Take a look – many of the statements are what you would expect from trolling YouTube commenters, not politicians aspiring to run the most powerful country in the world. Through a combination of framing science as personal opinion, promoting artificial balance, and re-iterating the same misconceptions that people like you and I have been fighting to correct for years now, the Republican party has adopted a position that, frankly, terrifies me.
“There are dramatic environmental changes happening the Arctic region – whether one believes they are man-made or natural.” – John McCain, Arizona
“While I think the earth is warming, I don’t think that man-made causes are the primary factor.” – Ken Buck, Colorado
“The climate is always changing. The climate is never static. The question is whether it’s caused by man-made activity and whether it justifies economically destructive government regulation.” -Marco Rubio, Florida
“[Scientists] are making up their facts to fit their conclusions. They’ve already caught them doing this.” – Rand Paul, Kentucky
“There isn’t any real science to say we are altering the climate path of the Earth.” -Roy Blunt, Missouri
“I don’t buy into the whole man-caused global warming, man-caused climate change mantra of the left. I believe that there’s not sound science to back that up.” -Sharron Angle, Nevada
“There is much debate in the scientific community as to the precise sources of global warming.” -Pat Toomey, Pennsylvania
“It’s going to keep snowing in DC until Al Gore cries ‘uncle’.” -Jim DeMint, South Carolina
“If you have one volcano in the world, that one volcano puts out more carbon dioxide than everything man puts out.” -John Raese, West Virginia
“I absolutely do not believe that the science of man-caused climate change is proven. Not by any stretch of the imagination. I think it’s far more likely that it’s just sunspot activity, or something just in the geologic eons of time where we have changes in the climate.” -Ron Johnson, Wisconsin
Who are these people to make statements about what the scientific community knows and does not know about climate change, when organizations like the NAS are quite capable of doing that themselves, and tell a very different story to these prospective Senators when they do?

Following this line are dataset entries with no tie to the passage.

{"compound": "AuCuGa2Te4", "space_group": "I-42m, #121", "method": "WC", "K0 [GPa]": 56}
{"compound": "stannite Ag2ZnSiS4", "method": "PET-OMAD-S (machine-learned potential)", "K0 [GPa]": 70}
{"compound": "ordered Cd0.2Mg0.4Zn0.4S0.4Te0.6", "space_group": "Cm, #8", "method": "PET-OMAD-S+D3(BJ) (machine-learned potential)", "K0 [GPa]": 52}
{"compound": "Na2MnSnCl6", "space_group": "R3, #146", "method": "HISS", "K0 [GPa]": 30}
{"compound": "Na3NbSe4", "space_group": "I-43m", "method": "GGA-PBEsol", "K0 [GPa]": 23}
{"compound": "PdTeIBr", "space_group": "P21/m", "method": "rVV10", "K0 [GPa]": 29}
{"compound": "WMoSi2", "space_group": "Imm2", "method": "GGA-PBEsol", "K0 [GPa]": 223}
{"compound": "Ta3W2V", "space_group": "P4/mmm, #123", "method": "GGA-PBEsol", "K0 [GPa]": 238}
{"compound": "MgHg2S3", "space_group": "Cmc21, #36", "method": "GGA-PBEsol", "K0 [GPa]": 59}
{"compound": "ScZrIr2", "space_group": "Cmmm, #65", "method": "GGA-PBEsol", "K0 [GPa]": 195}
{"compound": "ordered Al1.5Ga0.5O3", "space_group": "Cm, #8", "method": "GGA-PBEsol", "K0 [GPa]": 187}
{"compound": "BaMnSi", "space_group": "P4/nmm, #129", "method": "rVV10", "K0 [GPa]": 30}
{"compound": "In2TeMoO8", "space_group": "Cmmm, #65", "method": "GGA-PBEsol", "K0 [GPa]": 156}
{"compound": "BaCaBiF", "space_group": "P4/nmm, #129", "method": "GGA-PBEsol", "K0 [GPa]": 33}
{"compound": "RuPdSi", "space_group": "F-43m, #216", "method": "PET-OMat-S (machine-learned potential)", "K0 [GPa]": 185}
{"compound": "PbSiGe2", "space_group": "Pmm2, #25", "method": "GAM", "K0 [GPa]": 44}
{"compound": "HfPdCuSn", "space_group": "F-43m", "method": "PET-MAD-S 1.6 (machine-learned potential)", "K0 [GPa]": 134}
{"compound": "Zr3AlC", "space_group": "Pm-3m, #221", "method": "N12", "K0 [GPa]": 148}
{"compound": "ordered CoAl0.75Ga0.25Ge", "space_group": "I4mm, #107", "method": "PET-OMat-S (machine-learned potential)", "K0 [GPa]": 118}
{"compound": "Zn6SSeTe4", "space_group": "P3m1, #156", "method": "GGA-PBEsol", "K0 [GPa]": 55}
{"compound": "ordered AgIn0.5Ga0.5Se2", "space_group": "I-42m, #121", "method": "GGA-PBEsol", "K0 [GPa]": 57}
{"compound": "CuAgIn2Se2Te2", "space_group": "P1, #1", "method": "PET-OMat-S (machine-learned potential)", "K0 [GPa]": 44}
{"compound": "YCuRh2C", "space_group": "P4/mmm, #123", "method": "GGA-PBEsol", "K0 [GPa]": 189}
{"compound": "Mg2SbN", "space_group": "R-3m, #166", "method": "GGA-PBEsol", "K0 [GPa]": 78}
{"compound": "Ba10CaLa", "space_group": "I4/mmm, #139", "method": "PET-MAD-S 1.6 (machine-learned potential)", "K0 [GPa]": 10}
{"compound": "AgCs2GaF6", "space_group": "P-3m1, #164", "method": "GGA-PBEsol", "K0 [GPa]": 15}
{"compound": "Ni2AuCu", "space_group": "P4/mmm", "method": "EAM (force field)", "K0 [GPa]": 125}
{"compound": "W3Cr5", "space_group": "P4/mmm", "method": "PET-OMat-S (machine-learned potential)", "K0 [GPa]": 253}
{"compound": "Zn2GaPN4", "space_group": "I-4, #82", "method": "GGA-PBEsol", "K0 [GPa]": 195}
{"compound": "ordered Ba0.5Ca0.5PtO3", "space_group": "Amm2, #38", "method": "GGA-PBEsol", "K0 [GPa]": 153}
{"compound": "Al6AsN5", "space_group": "P31m", "method": "GGA-PBEsol", "K0 [GPa]": 166}
{"compound": "LiCa2AsO", "space_group": "P4/mmm, #123", "method": "GGA-PBEsol", "K0 [GPa]": 68}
1. Sr2CaIn2As4 (C2/m): r2SCAN+D3(BJ) hole effective mass mh* harmonically averaged over directions 0.384 m_0
2. ordered In0.2Ga0.6Al0.2P (Cm): r2SCAN hole effective mass mh* harmonically averaged over directions 0.396 m_0, maximum zone-centre vibrational frequency of the computational cell 438.7 1/cm, mixing energy relative to Ga4AlP5 and In4AlP5 in the Imm2 structure 11.97 meV per atom
3. BaNiZnCl6 (P312): PBEsol (remark: doubtful) hole effective mass mh* harmonically averaged over directions 2.767 m_0
4. K2CdSnBr6 (R3): AM05 hole effective mass mh* harmonically averaged over directions 0.882 m_0
5. SrCaHgF6 (Imm2): LDA (remark: doubtful) hole effective mass mh* harmonically averaged over directions 3.362 m_0
6. Cs2KInBrCl3 (Pm): PBEsol (remark: doubtful) hole effective mass mh* harmonically averaged over directions 1.244 m_0
7. HgBe2SSe2 (P3m1): r2SCAN hole effective mass mh* harmonically averaged over directions 0.385 m_0
8. Bi2Si2O7 (C2/m): optB88-vdW hole effective mass mh* harmonically averaged over directions 0.891 m_0
9. RbLiCdO2 (P3m1): PBEsol hole effective mass mh* harmonically averaged over directions 0.929 m_0, GH 30.24 GPa, VRH Young's modulus 78.02 GPa, C11 92.80 GPa, C12 36.96 GPa
10. Cs2PdSe2 (Immm): r2SCAN hole effective mass mh* harmonically averaged over directions 1.217 m_0
11. RbLi2Bi (Pmmn): WC (remark: doubtful: the gap is so narrow that the bands may be inverted) hole effective mass mh* harmonically averaged over directions 0.121 m_0
12. K2CdThTe4 (P2/m): MS0 hole effective mass mh* harmonically averaged over directions 0.582 m_0
13. ordered Mg0.4Zn0.6S0.4Te0.6 (R3m): r2SCAN hole effective mass mh* harmonically averaged over directions 0.329 m_0
14. Ge2As2O (Cmc21): r2SCAN+D3(BJ) hole effective mass mh* harmonically averaged over directions 0.480 m_0
15. Cs3NbO4 (Imm2): WC (remark: doubtful) hole effective mass mh* harmonically averaged over directions 4.726 m_0
16. SrHfIrAl (F-43m): PBEsol hole effective mass mh* harmonically averaged over directions 0.300 m_0, GH 33.07 GPa, VRH Young's modulus 90.84 GPa, C11 179.3 GPa, C12 89.86 GPa
17. ScInW2O8 (P-3m1): PBEsol (remark: doubtful) hole effective mass mh* harmonically averaged over directions 1.668 m_0
18. PbTi2SnO6 (Amm2): mBEEF (remark: doubtful) hole effective mass mh* harmonically averaged over directions 0.790 m_0
19. SnSi5C6 (P3m1): LDA hole effective mass mh* harmonically averaged over directions 0.622 m_0
20. KIrSe2 (R3m): BLYP hole effective mass mh* harmonically averaged over directions 1.031 m_0
21. BaMgTl2Cl6 (R-3): GAM hole effective mass mh* harmonically averaged over directions 2.431 m_0, GH 7.59 GPa, VRH Young's modulus 20.50 GPa, C11 37.30 GPa, C12 21.33 GPa
22. Ge2SnS2Se (P3m1): r2SCAN (remark: doubtful: it relaxed to a cell whose proportions differ from the given one's by over 8%) hole effective mass mh* harmonically averaged over directions 0.357 m_0, GH 16.40 GPa, VRH Young's modulus 40.78 GPa, C11 85.55 GPa, C12 27.20 GPa
23. Ga2S5 (C2/m): r2SCAN+D3(BJ) (remark: doubtful) hole effective mass mh* harmonically averaged over directions 0.906 m_0
24. ordered Hf0.5Zr0.5S0.75Se1.25 (P3m1): rVV10 hole effective mass mh* harmonically averaged over directions 0.266 m_0, GH 23.41 GPa, VRH Young's modulus 58.03 GPa, C11 118.9 GPa, C12 25.60 GPa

Who are they to make informal analyses on the attribution of recent temperature change – assessing the likelihood of different causes via gut instinct, rather than looking at fingerprints like stratospheric temperature and tropopause height?
Who are they to spread around blatant mistruths like “a single volcano puts out more CO2 than people do”? Who are they to make damaging accusations about scientific fraud and false data, especially when these accusations have already been investigated multiple times, coming up completely clear?
I had hoped that politicians would be slightly more informed than the general public on scientific matters that have implications for policy. However, I must now change my mind, and hope instead that the American public realizes how off the mark this position is. If they don’t, there could be consequences up to millenia from now.